- Prompt -
According to the post about an approximation formula for KL, which class of divergences includes KL as a particular case?

- Study text -
========================================

Given a parametric family of distributions $\{p_\theta\mid\theta \in \Theta\}$, one can show that under some regularity conditions, the following approximation is valid

$$\operatorname{KL}(p_\theta\parallel p_{\theta + d \theta}) = d \theta^TF(\theta) \, d\theta + \mathcal O(\|d\theta\|^3),
$$
where
$$F(\theta)_{ij} := \mathbb E_{x \sim p_\theta}\left[\frac{\partial^2}{\partial \theta_i \, \partial \theta_j} \log(p_\theta(x))\right]
$$
is the Fisher information matrix of $p_\theta$. A very rough sketch of the proof can be found on [wikipedia][1].

Question 1
==========
Is there such an approximation formula for the [Wassertein distance][2] or other measures of discrepancy between probability distributions ?

Question 2
==========
Same question, specialized to [$f$-divergences][3] (of which KL is a particular case).


  [1]: https://en.wikipedia.org/wiki/Fisher_information#Jeffreys_prior_in_Bayesian_statistics
  [2]: https://en.wikipedia.org/wiki/Wasserstein_metric
  [3]: https://en.wikipedia.org/wiki/F-divergence

========================================

- Data extracts -
Estimated by a model fitted to DFT

Within estimated r2SCAN+rVV10, hexagonal NiAs (101̄1) covered by monoclinic Nb₆C₅ (111̄) is found to have a work per unit area to separate the interface into two free surfaces of 3.25 J/m².
Within estimated r2SCAN+rVV10, cubic Ir (110) covered by hexagonal NbSe₂ (0001) is found to have a work per unit area to separate the interface into two free surfaces of 2.1 J/m².
Within estimated r2SCAN+rVV10, I-4 Ti3Ge(110) on P21/c La2SiO5(100) (remark: this method failed a lab check: work of separation) is found to have a work per unit area to separate the interface into two free surfaces of 1.62 J/m².
tetragonal Ni₃P (110) covered by cubic NbIr₃ (110) was studied in estimated r2SCAN+rVV10, where its work per unit area to separate the interface into two free surfaces equals 3.85 J/m².
Within estimated r2SCAN+rVV10, orthorhombic ZrSi₂ (010) covered by cubic Cu₃Au (110) is found to have a work per unit area to separate the interface into two free surfaces of 3.66 J/m².
Within estimated r2SCAN+rVV10, orthorhombic BaI₂ (100) covered by triclinic HfZrO₄ (001) [baddeleyite (001)] is found to have a work per unit area to separate the interface into two free surfaces of 0.71 J/m².
Within estimated r2SCAN+rVV10, P63/mmc Mg(10-10) on P-3m1 Ni2In3(10-10) is found to have a work per unit area to separate the interface into two free surfaces of 2.07 J/m².
Within estimated r2SCAN+rVV10, tetragonal Nb₅Si₃ (110) covered by TiSi₂ (021) [Cmcm] is found to have a work per unit area to separate the interface into two free surfaces of 3.76 J/m².
cubic ZnS (110) covered by trigonal Rb₂PtC₂ (112̄0) was studied in estimated r2SCAN+rVV10, where its work per unit area to separate the interface into two free surfaces equals 0.68 J/m².
tetragonal Ta₄N₅ (001) covered by trigonal PtTe₂ (0001) was studied in estimated r2SCAN+rVV10, where its work per unit area to separate the interface into two free surfaces equals 1.1 J/m².
Within estimated r2SCAN+rVV10, cubic TiCoSb (110) covered by cubic Na (110) (remark: this method failed a lab check: work of separation) is found to have a work per unit area to separate the interface into two free surfaces of 1.32 J/m².
Within estimated r2SCAN+rVV10, cubic HoRh (100) covered by cubic Mo₃Al₂C (100) is found to have a work per unit area to separate the interface into two free surfaces of 4.67 J/m².
Within estimated r2SCAN+rVV10, orthorhombic ScGe (111) covered by orthorhombic PdSi (011) is found to have a work per unit area to separate the interface into two free surfaces of 2 J/m².
Cmcm ZrTe5(010) on P63mc CdS(10-10) was studied in estimated r2SCAN+rVV10 (remark: this method failed a lab check: work of separation), where its work per unit area to separate the interface into two free surfaces equals 0.27 J/m².
Within estimated r2SCAN+rVV10, tetragonal AgLaOS (102) covered by cubic BaZrO₃ (110) is found to have a work per unit area to separate the interface into two free surfaces of 1.03 J/m².
P63/mmc PtSn(10-10) on F-43m CdTe(110) was studied in estimated r2SCAN+rVV10 (remark: this method failed a lab check: work of separation), where its work per unit area to separate the interface into two free surfaces equals 0.74 J/m².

Machine-learning estimates, not calculations

We ran estimated r²SCAN+rVV10 on hexagonal yttrium diboride (10-11) grown on hexagonal pentatitanium trisilicide (10-10) and found that its work of separation is 3.4 J/m².
When L21 Co2FeAl(110) grown on tetragonal lutetium phosphate (100) is calculated with estimated r²SCAN+rVV10 (remark: this method failed a lab check: work of separation), the work of separation is 0.9 J/m².
We ran estimated r²SCAN+rVV10 on hexagonal Ta5N6(0001) grown on cubic carbon(111) (remark: this method failed a lab check: work of separation) and found that its work of separation is 4.4 J/m².
When cubic TaIr3(100) grown on rhombohedral nickel subsulfide (01-12) is calculated with estimated r²SCAN+rVV10, the work of separation is 4.1 J/m².
We ran estimated r²SCAN+rVV10 on bcc lithium(110) grown on hexagonal hafnium(10-11) and found that its work of separation is 1.8 J/m².
We ran estimated r²SCAN+rVV10 on monoclinic tantalum diantimonide (20-1) grown on cubic calcium sulfide (100) (remark: this method failed a lab check: work of separation) and found that its work of separation is 0.4 J/m².
When tetragonal Nb3Si2(100) grown on cubic hafnium nitride (100) is calculated with estimated r²SCAN+rVV10, the work of separation is 2.5 J/m².
We ran estimated r²SCAN+rVV10 on Cmcm V2B3(111) on P-3m1 Ag2BaS2(0001) (remark: this method failed a lab check: work of separation) and found that its work of separation is 1.4 J/m².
Rough figures, taken from calculations and perturbed at random

Crystal	Space group	Case	Theory	Remark	Result
4H-SiC	P63mc	B on C's site next to Be on Si's site	approximate hybrid DFT (HSE06)	B_C–Be_Si(+2) can rearrange into a lower defect; B_C–Be_Si(+2) has rearranged away from the named sites; B_C–Be_Si can rearrange into a lower defect	charge-state transition level (2+/-) under the CBM 2.55 eV
sapphire (aluminum(III) oxide)	-	substitutional C impurity at the O site complexed with a substitutional Ge impurity at the Al site	approximate hybrid DFT (HSE06)	C_O–Ge_Al(+5) may not be converged; C_O–Ge_Al(+4) may not be converged; the host may rearrange around C_O–Ge_Al(+4)	charge-state transition level (5+/4+) under the CBM 7.09 eV
HfZrO$_{4}$ (hafnium zirconate)	Pc, #7	substitutional La impurity at the Zr site, ordered alloy	approximate hybrid DFT (HSE06)	the host may rearrange around La_Zr(+1)	donor ionization energy (+/0) 4.99 eV
GaAs (gallium monoarsenide)	-	substitutional In impurity at the Ga site complexed with the Ga vacancy	approximate hybrid DFT (HSE06)	In_Ga–v_Ga can rearrange into a lower defect	charge-state transition level (0/-) under the CBM 1.31 eV
m-hafnium(IV) oxide	-	substitutional Lu impurity at the Hf site complexed with the Li interstitial	approximate hybrid DFT (HSE06)	some electrons of Lu_Hf–Li_i(-1) may be the host's own; some electrons of Lu_Hf–Li_i(-2) may be the host's own	charge-state transition level (-/2-) under the CBM 0.29 eV
2H-tungsten(IV) selenide	P6$_{3}$/mmc, #194	substitutional P impurity at the Se site complexed with a substitutional Re impurity at the W site	approximate hybrid DFT (HSE06)	at or just beyond a band edge in HSE06	charge-state transition level (0/-) under the CBM 0.48 eV
cubic Y2O3	Ia-3	Al on Y's site	approximate hybrid DFT (HSE06)	-	donor ionization energy (+/0) 4.44 eV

Machine-learning estimates, not calculations

| formula | symmetry | system | functional | remark | result |
|---|---|---|---|---|---|
| α-Al2O3 | R-3c | Ba on Al's site next to Ge on Al's site | surrogate HSE06 hybrid DFT | - | pairing energy (Ba$_{\mathrm{Al}}^{-}$ + Ge$_{\mathrm{Al}}^{-}$ → (Ba$_{\mathrm{Al}}$–Ge$_{\mathrm{Al}}$)$^{2-}$, positive if bound) -0.06 eV |
| monoclinic gallium(III) oxide | - | (Zr$_{\mathrm{Ga}}$ + K$_{\mathrm{Ga}}$) complex | estimated HSE06 hybrid DFT | - | pairing energy (K$_{\mathrm{Ga}}^{+}$ + Zr$_{\mathrm{Ga}}^{+}$ → (K$_{\mathrm{Ga}}$–Zr$_{\mathrm{Ga}}$)$^{2+}$, positive if bound) -0.02 eV |
| hexagonal gallium(III) nitride | - | (Fe$_{\mathrm{i}}$ + Y$_{\mathrm{Ga}}$) complex | ML-estimated HSE06 hybrid DFT | shallow levels aren't counted | trap level E$_t$ − E$_v$ (+/2+) 0.93 eV |
| monoclinic IGZO | P2/m, No. 10 | (Sn$_{\mathrm{Ga}}$ + La$_{\mathrm{Zn}}$) complex, ordered mixed crystal | ML-HSE06 hybrid DFT | - | pairing energy (La$_{\mathrm{Zn}}^{+}$ + Sn$_{\mathrm{Ga}}^{+}$ → (La$_{\mathrm{Zn}}$–Sn$_{\mathrm{Ga}}$)$^{2+}$, positive if bound) -0.29 eV |
| rock-salt titanium monocarbide | - | vacancy-mediated platinum diffusion on the titanium sublattice | ML-estimated r2SCAN meta-GGA | - | migration barrier 5.09 eV |
| 4H-silicon carbide | - | (Be$_{\mathrm{i}}$ + Cl$_{\mathrm{C}}$) complex | ML-HSE06 hybrid DFT | - | pairing energy (neutral pair from neutral constituents, positive if bound) 1.28 eV |
| bixbyite indium(III) oxide | - | (S$_{\mathrm{O}}$ + K$_{\mathrm{In}}$) complex | ML-predicted HSE06 hybrid DFT | shallow levels aren't counted | trap level E$_t$ − E$_v$ (2+/4+) 1.26 eV |
| c-silicon | - | (Sc$_{\mathrm{Si}}$ + B$_{\mathrm{Si}}$) complex | estimated HSE06 hybrid DFT | shallow levels aren't counted | trap level E$_t$ − E$_v$ (0/+) 0.05 eV |
| cubic boron arsenide | F$\bar{4}$3m, No. 216 | (O$_{\mathrm{i}}$ + Se$_{\mathrm{As}}$) complex | ML-predicted HSE06 hybrid DFT | - | pairing energy (neutral pair from neutral constituents, positive if bound) 0.18 eV |
| cubic carbon | Fd$\bar{3}$m, No. 227 | (Fe$_{\mathrm{i}}$ + C$_{\mathrm{i}}$) complex | estimated HSE06 hybrid DFT | shallow levels aren't counted | trap level E$_t$ − E$_v$ (+/2+) 0.21 eV |
| MgO | Fm-3m | Pd migration by the interstitial mechanism, rock-salt, charge +1 | ML-HSE06 hybrid DFT | - | migration barrier 0.49 eV |
| hexagonal lanthana | - | (Mo$_{\mathrm{La}}$ + Hf$_{\mathrm{La}}$) complex | ML-predicted HSE06 hybrid DFT | - | pairing energy (Hf$_{\mathrm{La}}^{+}$ + Mo$_{\mathrm{La}}^{2+}$ → (Hf$_{\mathrm{La}}$–Mo$_{\mathrm{La}}$)$^{3+}$, positive if bound) 0.16 eV |
| ZnTe | F-43m | La on Zn's site next to a vacancy of Te | ML-predicted HSE06 hybrid DFT | - | pairing energy (La$_{\mathrm{Zn}}^{+}$ + Va$_{\mathrm{Te}}^{2+}$ → (La$_{\mathrm{Zn}}$–Va$_{\mathrm{Te}}$)$^{3+}$, positive if bound) -0.23 eV |
| HfSiO4 | I41/amd | Se migration by the vacancy mechanism, zircon-type, on O's site, paired with a vacancy of O, charge 0 | surrogate HSE06 hybrid DFT | - | migration barrier 4.37 eV |
| ZrSiO4 | I41/amd | Be on Zr's site next to Cd on Si's site | ML-HSE06 hybrid DFT | shallow levels aren't counted | trap level E$_t$ − E$_v$ (2-/-) 1.63 eV |
| HfZrO4 | Pc | C on O's site next to interstitial Mn, an ordered alloy | ML-predicted HSE06 hybrid DFT | shallow levels aren't counted | trap level E$_t$ − E$_v$ (-/0) 3.42 eV |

Source of all values: a machine-learned model estimating the named method's output, not calculations or measurements. Some random noise has been added.

The table lists the estimated HSE06 pairwise binding energy for a defect pair in BAs (F-43m) with Ag at an interstitial site next to one Nb atom in an interstitial position (remark: all defects neutral) as 1.35 eV.
Estimated r2SCAN | a substitutional Sb atom located at the Si(111)/Ca boundary (remark: an idealized interface) | segregation energy per atom (most stable interface position minus a position inside the semiconductor) | -0.61 eV
For a single Nb interstitial where Zr2Cu (relaxed from COD 1524981) meets Si(111) (remark: an idealized interface), the interface segregation energy (lowest-energy interface site minus semiconductor bulk site) expected from estimated r2SCAN is -1.37 eV.
Estimated r2SCAN predicts the interfacial segregation energy for the Sn/Si(111) heterointerface hosting Ge on the Si sublattice (remark: an idealized interface) to be 0.09 eV.
The entry for the nearest-neighbour configuration of a single Na atom replacing B and the V_B defect in bulk hexagonal BN records the estimated HSE06 defect-pair binding energy (all species neutral, positive for attraction) as 3.33 eV.
Surrogate-model predictions

Within ML-r2SCAN+rVV10, the hexagonal Ti₂AlC (0001)/tetragonal MgSiAs₂ (100) interface (remark: this method failed a lab check: work of separation) is found to have a W_sep of 3.47 J m⁻².
the tetragonal Ba₂PbO₄ (110)/cubic GeTe (111) interface was studied in ML-r2SCAN+rVV10, where its W_sep equals 0.81 J m⁻².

Surrogate-model predictions

Formula	Symmetry	System	Theory	Remark	Result
4H-carborundum	-	complex of Si-site vanadium and C-site In	ML-predicted HSE06	-	binding energy (positive if they attract) (In_C(-1) + vanadium_Si(-1) → In_C–vanadium_Si(-2)) 0 eV
theta-aluminum(III) oxide	-	In_Al–Fe_Al	surrogate HSE06	-	binding energy (positive if they attract) (Fermi level at mid-gap) 0.02 eV
ferroelectric orthorhombic hafnium(IV) oxide	-	Sr_Hf–I_O	ML-estimated HSE06	shallow levels aren't counted	transition level below conduction band (+3/+1) 4.99 eV
AlN (aluminium nitride)	-	Alᵢ–Lu_Al	ML-estimated HSE06	-	binding energy (positive if they attract) (Fermi level at the conduction band's bottom) 0.98 eV
ZrO₂ (zirconium(IV) oxide)	No. 137	diffusion of the Si_Zr-V_Zr complex, tetragonal, q=-4	surrogate HSE06	-	migration barrier 3.34 eV
GaN (gallium mononitride)	-	complex of the vanadium interstitial and Ga-site B	ML-predicted HSE06	shallow levels aren't counted	transition level above valence band (+3/+2) 1.51 eV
Surrogate-model predictions

orthorhombic Ba2ZnAs2 (010) covered by NiAs-type RhTe (10-10) was studied in ML-estimated r²SCAN+rVV10 (remark: this method failed a lab check: work of separation), where its ideal work of separation (W_sep) equals 0.6 J/m2.
P63/mmc Pt2B(0001) on Immm RbO(011) was studied in ML-estimated r²SCAN+rVV10 (remark: this method failed a lab check: work of separation), where its ideal work of separation (W_sep) equals 0.8 J/m2.
Within ML-estimated r²SCAN+rVV10, orthorhombic In4Se3 (010) covered by trigonal CaMg2As2 (10-11) is found to have an ideal work of separation (W_sep) of 0.4 J/m2.
tetragonal CuAu (101) covered by rhombohedral Ti2O3 (11-20) was studied in ML-estimated r²SCAN+rVV10, where its ideal work of separation (W_sep) equals 1.8 J/m2.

Estimated by a model fitted to DFT

{"compound": "LuPd(111)/Pb₂ZrTiO₆(110) [perovskite (100)]", "method": "ML-r²SCAN+rVV10", "remark": "this method failed a lab check: work of separation", "work of separation (WoS) [J m⁻²]": 2.5}
{"compound": "Pbcn Mo2C(010) on P63mc Ru7B3(10-10)", "method": "ML-r²SCAN+rVV10", "work of separation (WoS) [J m⁻²]": 4.9}
{"compound": "MoP(0001)/Gd₃BiO₃(100)", "method": "ML-r²SCAN+rVV10", "remark": "this method failed a lab check: work of separation", "work of separation (WoS) [J m⁻²]": 2.9}
{"compound": "P63/mcm Ti5Si3(10-11) on R-3m RbLuSe2(0001)", "method": "ML-r²SCAN+rVV10", "remark": "this method failed a lab check: work of separation", "work of separation (WoS) [J m⁻²]": 0.5}
{"compound": "FePd(101)/Co₂FeSi(110)", "method": "ML-r²SCAN+rVV10", "work of separation (WoS) [J m⁻²]": 3.5}
{"compound": "P-62m TaN(11-20) on Fm-3m HoTe(100)", "method": "ML-r²SCAN+rVV10", "work of separation (WoS) [J m⁻²]": 1.7}
{"compound": "MnO₂(100)/Ge(111)", "method": "ML-r²SCAN+rVV10", "work of separation (WoS) [J m⁻²]": 1.6}
{"compound": "P63/mmc Os(0001) on Pm-3m BaMoO3(110)", "method": "ML-r²SCAN+rVV10", "work of separation (WoS) [J m⁻²]": 1.8}
{"compound": "F-43m Li2AgSb(110) on I41/a BaAu2O4(112)", "method": "ML-r²SCAN+rVV10", "work of separation (WoS) [J m⁻²]": 2.9}
{"compound": "Ba₃SnO(110)/Co₂MnAl(110)", "method": "ML-r²SCAN+rVV10", "work of separation (WoS) [J m⁻²]": 1.3}
{"compound": "SrNb₄O₆(001)/Ti₂O(0001)", "method": "ML-r²SCAN+rVV10", "work of separation (WoS) [J m⁻²]": 2.8}
{"compound": "YZn(110)/LiAlSi(110)", "method": "ML-r²SCAN+rVV10", "remark": "this method failed a lab check: work of separation", "work of separation (WoS) [J m⁻²]": 1.9}
{"compound": "LaMg(110)/ZrOS(110)", "method": "ML-r²SCAN+rVV10", "remark": "this method failed a lab check: work of separation", "work of separation (WoS) [J m⁻²]": 2}
{"compound": "CdTe(110)/Ca₃WO₆(101̄)", "method": "ML-r²SCAN+rVV10", "work of separation (WoS) [J m⁻²]": 0.5}
{"compound": "AuSn(0001)/YRh₂(110)", "method": "ML-r²SCAN+rVV10", "work of separation (WoS) [J m⁻²]": 3.2}
{"compound": "FeNi(100)/monoclinic BiVO₄(010)", "method": "ML-r²SCAN+rVV10", "remark": "this method failed a lab check: work of separation", "work of separation (WoS) [J m⁻²]": 2.1}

Estimated by a model fitted to DFT

Within ML-predicted r2SCAN+rVV10, Fm-3m NbN(100) on Im-3m Cr(100) is found to have a work of separation of 1.86 J/m².
Within ML-predicted r2SCAN+rVV10, SrPd5(11-21)/Mo(111) is found to have a work of separation of 3.65 J/m².
Mg-terminated MgB2(0001) covered by Ir(111) was studied in ML-predicted r2SCAN+rVV10 (remark: this method has passed no lab check, and failed one on pairs that react), where its work of separation equals 3.88 J/m².
Pnma TiB(101) on P63/mmc La(0001) was studied in ML-predicted r2SCAN+rVV10, where its work of separation equals 2.86 J/m².
Within ML-predicted r2SCAN+rVV10, Ho(0001)/TiW(110) [bcc (110)] is found to have a work of separation of 3.31 J/m².
Within ML-predicted r2SCAN+rVV10, MoSi2(110) covered by Cu3Au(111) (remark: this method has passed no lab check, and failed one on pairs that react) is found to have a work of separation of 3.12 J/m².
Within ML-predicted r2SCAN+rVV10, Ni3S2(21-31)/SrPd5(0001) is found to have a work of separation of 2.19 J/m².
ZrB2(10-11)/HfH2(101) was studied in ML-predicted r2SCAN+rVV10, where its work of separation equals 3.15 J/m².
Within ML-predicted r2SCAN+rVV10, TiRe(100)/VTc(110) is found to have a work of separation of 5.94 J/m².
Within ML-predicted r2SCAN+rVV10, Fm-3m Cu(100) on P-3m1 HfS2(0001) (remark: this method failed a lab check: work of separation) is found to have a work of separation of 1.02 J/m².
Within ML-predicted r2SCAN+rVV10, NiMnSb(111)/Ta2O5(100) (remark: this method failed a lab check: work of separation) is found to have a work of separation of 1.65 J/m².
P6/mmm ZrB2(10-11) on R-3m Bi2Te3(0001) was studied in ML-predicted r2SCAN+rVV10 (remark: this method failed a lab check: work of separation), where its work of separation equals 1.03 J/m².
KDyS2(10-14)/MoSe2(0001) was studied in ML-predicted r2SCAN+rVV10, where its work of separation equals 0.34 J/m².
RbAlF4(100)/hexagonal GaN(10-10) was studied in ML-predicted r2SCAN+rVV10, where its work of separation equals 0.9 J/m².
Within ML-predicted r2SCAN+rVV10, Fe4N(100)/ZrNi3(10-11) is found to have a work of separation of 5.23 J/m².
Within ML-predicted r2SCAN+rVV10, P2/c Lu2WO6(001) on Fm-3m LiBr(110) is found to have a work of separation of 1.14 J/m².
Within ML-predicted r2SCAN+rVV10, MoGe2(100)/LuPd(100) is found to have a work of separation of 3.55 J/m².
Within ML-predicted r2SCAN+rVV10, Pmmn Ag3Sn(100) on Pm-3m TiRe(111) is found to have a work of separation of 3.24 J/m².
Within ML-predicted r2SCAN+rVV10, Sb(0001)/TmTl(111) is found to have a work of separation of 1.64 J/m².
HfS2(0001)/As2Te3(001) was studied in ML-predicted r2SCAN+rVV10, where its work of separation equals 0.27 J/m².
NiAs(10-11)/MoB2(01-12) was studied in ML-predicted r2SCAN+rVV10, where its work of separation equals 3.29 J/m².
V(110)/TlBiTe2(10-14) was studied in ML-predicted r2SCAN+rVV10 (remark: this method failed a lab check: work of separation), where its work of separation equals 2.5 J/m².
Within ML-predicted r2SCAN+rVV10, ScTe(10-13)/Re(10-10) is found to have a work of separation of 3.01 J/m².
Within ML-predicted r2SCAN+rVV10, KBr(100)/HfPdSn(110) is found to have a work of separation of 0.54 J/m².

Surrogate-model predictions

ML-estimated r²SCAN+rVV10 run on Fm-3m NbN(100) on Fm-3m BaF2(111) (remark: this method failed a lab check: work of separation) finished: work of interfacial separation = 0.8 J/m^2
ML-estimated r²SCAN+rVV10 run on TaP (101) (I4₁md)/Ti₂AlN (0001) (P6₃/mmc) stack finished: work of interfacial separation = 4.5 J/m^2
ML-estimated r²SCAN+rVV10 run on Pna21 CdP2(010) on P-1 HfZrO4(101) [baddeleyite (-101)] finished: work of interfacial separation = 0.7 J/m^2
ML-estimated r²SCAN+rVV10 run on PdGa (100) (P2₁3)/BaAgSb (101̄0) (P6₃/mmc) stack (remark: this method failed a lab check: work of separation) finished: work of interfacial separation = 1.2 J/m^2
ML-estimated r²SCAN+rVV10 run on TbVO₄ (100) (I4₁/amd)/V₂O₅ (001) (P2₁/m) stack finished: work of interfacial separation = 0.5 J/m^2
ML-estimated r²SCAN+rVV10 run on I4/mcm CuAl2(101) on P-62m Pd2Ge(10-10) finished: work of interfacial separation = 3 J/m^2
ML-estimated r²SCAN+rVV10 run on Fe (110)/orthorhombic perovskite-type SrSnO₃ (001) (remark: this method failed a lab check: a work of adhesion's change between two substrates) finished: work of separation (WoS) = 2.5 J/m^2
ML-estimated r²SCAN+rVV10 run on Ta₂Ni (101) (I4/mcm)/Ti₅Al₂C₃ (0001) (R3̄m) stack finished: work of interfacial separation = 4.3 J/m^2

Surrogate-model predictions

We ran surrogate HSE06 on the W-on-Al substitution in the first coordination shell of the Zr-on-Al substitution in sapphire (Al2O3) and found that its binding energy (positive if they attract) (W_Al(+2) + Zr_Al(+1) → W_Al–Zr_Al(+3)) is -0.68 eV.
We ran ML-HSE06 on C occupying one As site and an extra N atom between lattice sites side by side in zinc-blende GaAs and found that its binding energy (positive if they attract) (C_As(-1) + N_i(+1) → C_As–N_i(0)) is 1.22 eV.
When a Ca atom occupying a Sn site paired with Sb substituting for Sn in rutile SnO2 is calculated with ML-HSE06, the complex binding energy for total charge -1 is 1.01 eV.
We ran estimated HSE06 on the F_O-La_Hf complex in monoclinic HfO2 and found that its pair binding energy for a Fermi level at the conduction band's bottom is 0.54 eV.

Machine-learning estimates, not calculations

Formula	Theory	Remark	Work of separation W_sep [J/m²]
Fm-3m Au(111) on I-42d MgGeP2(101)	ML-estimated r2SCAN+rVV10	this method failed a lab check: work of separation	1.55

========================================

- Response below -
$f$-divergences